The AG believes, “SB 10 makes it easier for local governments to zone for infill development, specifically, smaller, lower-cost housing developments of up to 10 units, if they choose.”
Last September, the AIDS Healthcare Foundation along with Redondo Beach filed a petition.
The court notes, “Local initiative measures often concern land-use planning, have guided community development for years, and require a vote of the people to either amend or repeal except in narrow circumstances consistent with the purpose of the initiative.”
Redondo Beach is among the cities with such ordinances and the petitioner has spent time, money and effort to help draft and promote some of these initiative measures
On September 16, 2020, Governor Newsom signed SB 10 into law which allows local governments to adopt ordinances which zone land parcels in transit-rich areas or urban infill sites so that up to ten units of residential density may be developed per parcel.
As the court notes, the ordinances need not comply with local restrictions limiting a legislature’s ability to adopt zoning ordinances, even when enacted by local initiative.
However, the Government Code section does require a two-thirds vote by the relevant legislative body when such ordinances do supersede zoning restrictions established by local initiative. Once enacted, future legislatures are prohibited from reducing the density of the affected parcels.
The court noted, “AHF and local governments objected to these provisions of SB 10, noting that it effectively provided local governments with a tool to increase housing by overturning the democratic will of residents. Additionally, the California Constitution reserves the powers of initiative and referendum to the people and prohibits the Legislature from amending or repealing an initiative except by the electorate’s approval unless the initiative states otherwise.”
The State argues that “SB 10 constitutionally delegates exclusive authority to a city council or board of supervisors to address zoning for parcels up to ten units by preempting local zoning laws, including those imposed by initiative, in an area of statewide concern.”
“In matters of statewide concern, the state may if it chooses preempt the entire field to the exclusion of all local control. If the state chooses instead to grant some measure of local control and autonomy, it has authority to impose procedural restrictions on the exercise of the power granted, including the authority to bar the exercise of The Sathe initiative and referendum.”
The state argues that SB 10 addresses an area of statewide concern, arguing, that “California is in the midst of a housing crisis.”
For example, “Only 27% of households can afford to purchase the median priced single-family home [and] “[o]ver half of renters, and 80% of low-income renters, are rent-burdened, meaning they pay over 30% of their income towards rent. At last count, there were over 160,000 homeless Californians.”
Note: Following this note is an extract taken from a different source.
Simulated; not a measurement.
{"formula": "Ca3Au2Ge3", "space_group": "Cmcm", "property": "electric field gradients and quadrupole couplings", "method": {"name": "r²SCAN", "program": "dft", "known_error": "In our tests on 74 crystals, 83 quadrupole couplings of various elements lay typically 10% from the measured ones, and within 25% four times in five, though small ones can be far off."}, "notes": ["The gradients are for atoms at rest. Vzz is the tensor's principal value of largest size. A coupling is the size of eQVzz/h, for the isotope's tabulated quadrupole moment Q (Stone, IAEA, INDC(NDS)-0833, 2021). A site's number counts its element's sites in the structure's order. The gradients are calculated with harder PAW data than usual, which can change the gradients at elements other than Au by about a tenth.", "Spin–orbit coupling is left out, which can move the gradients at and beside Au. In our tests it moved some heavy elements' by next to nothing, and Bi's in Bi₂Se₃ by over half."], "caution": "Some of these results are doubtful; see the notes after them.", "values": {"sites": {"Ca1": {"Vzz_1e21_V_per_m2": -0.41, "asymmetry": 0.22, "isotope": "43Ca", "quadrupole_coupling_size_MHz": 0.402, "highest_NQR_line_MHz": 0.086}, "Ca2": {"Vzz_1e21_V_per_m2": 0.68, "asymmetry": 0.07, "isotope": "43Ca", "quadrupole_coupling_size_MHz": 0.671, "highest_NQR_line_MHz": 0.144}, "Ge1": {"Vzz_1e21_V_per_m2": 5.51, "asymmetry": 0.33, "isotope": "73Ge", "quadrupole_coupling_size_MHz": 26.1, "highest_NQR_line_MHz": 4.31}, "Ge2": {"Vzz_1e21_V_per_m2": 6.87, "asymmetry": 0.31, "isotope": "73Ge", "quadrupole_coupling_size_MHz": 32.5, "highest_NQR_line_MHz": 5.38}}}, "structure": {"cell": {"a": 4.447, "b": 10.701, "c": 14.859}, "sites": [["Ca", "4c", 0, 0.1225, 0.25], ["Ca", "8f", 0, 0.3978, 0.1097], ["Au", "8f", 0, 0.3107, 0.6041], ["Ge", "4c", 0, 0.8297, 0.25], ["Ge", "8f", 0, 0.1061, 0.0357]], "relaxed_in": "r²SCAN", "starting_structure": "a calculated one from the Alexandria database"}, "ground_state": {"method": "r²SCAN", "program": "dft", "energy_above_hull_meV_per_atom": 30, "magnetic_order": "none"}, "notes_on_the_results": {"notes": ["By Löwdin's projections, Au's d orbitals hold 9.58 electrons, and dxy + dx²−y² − (dxz + dyz)/2 − dz² is −0.04, with z along the axis of Vzz. These counts move charge from anions to cations, so they compare only between sites with like neighbours, and to about 0.03 electron. A positive imbalance makes Vzz more positive, but uneven p orbitals, which aren't counted, often outweigh it.", "At Ca1, Ca2, Ge1 and Ge2, a coarser mesh of k-points may change the gradient by up to a quarter, or by 0.04 × 10²¹ V/m² where it is small."]}, "run_times": {"this_property": ["r²SCAN single point with electric field gradients, 2 runs (16 atoms, 800 eV cutoff): 49 s (288 k-points) and 95 s (648 k-points) on 16 vCPUs (AMD EPYC).", "r²SCAN single point (16 atoms, 288 k-points): 13 s on 16 vCPUs (AMD EPYC).", "Together these used 42 vCPU-minutes."]}}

Furthermore, “A major cause of our housing crisis is the mismatch between the supply and demand for housing” as “California needs approximately 2.6 million units of housing” including 1.2 million units of affordable housing.”
“The author’s statement in support of SB 10 contains some dubious assertions,” the court finds, but concludes, “Despite these criticisms, SB 10’s comments section legitimately points out that the state’s role in housing is to ensure that cities and counties plan for and approve new housing.”
The state also argues that “there is a conflict” between this law and “any local law that contradicts its terms.” According to the state, “it makes no difference that the preempted local ordinance was enacted by local voters.”
AG Bonta stated, “Laws like SB 10 are essential to address California’s housing shortage and affordability crisis, providing local governments with an important tool to increase housing supply in their communities. Today’s decision is a critical victory for all Californians. At the California Department of Justice, we’re working day in and day out to defend and enforce state housing laws—and we’re just getting started.”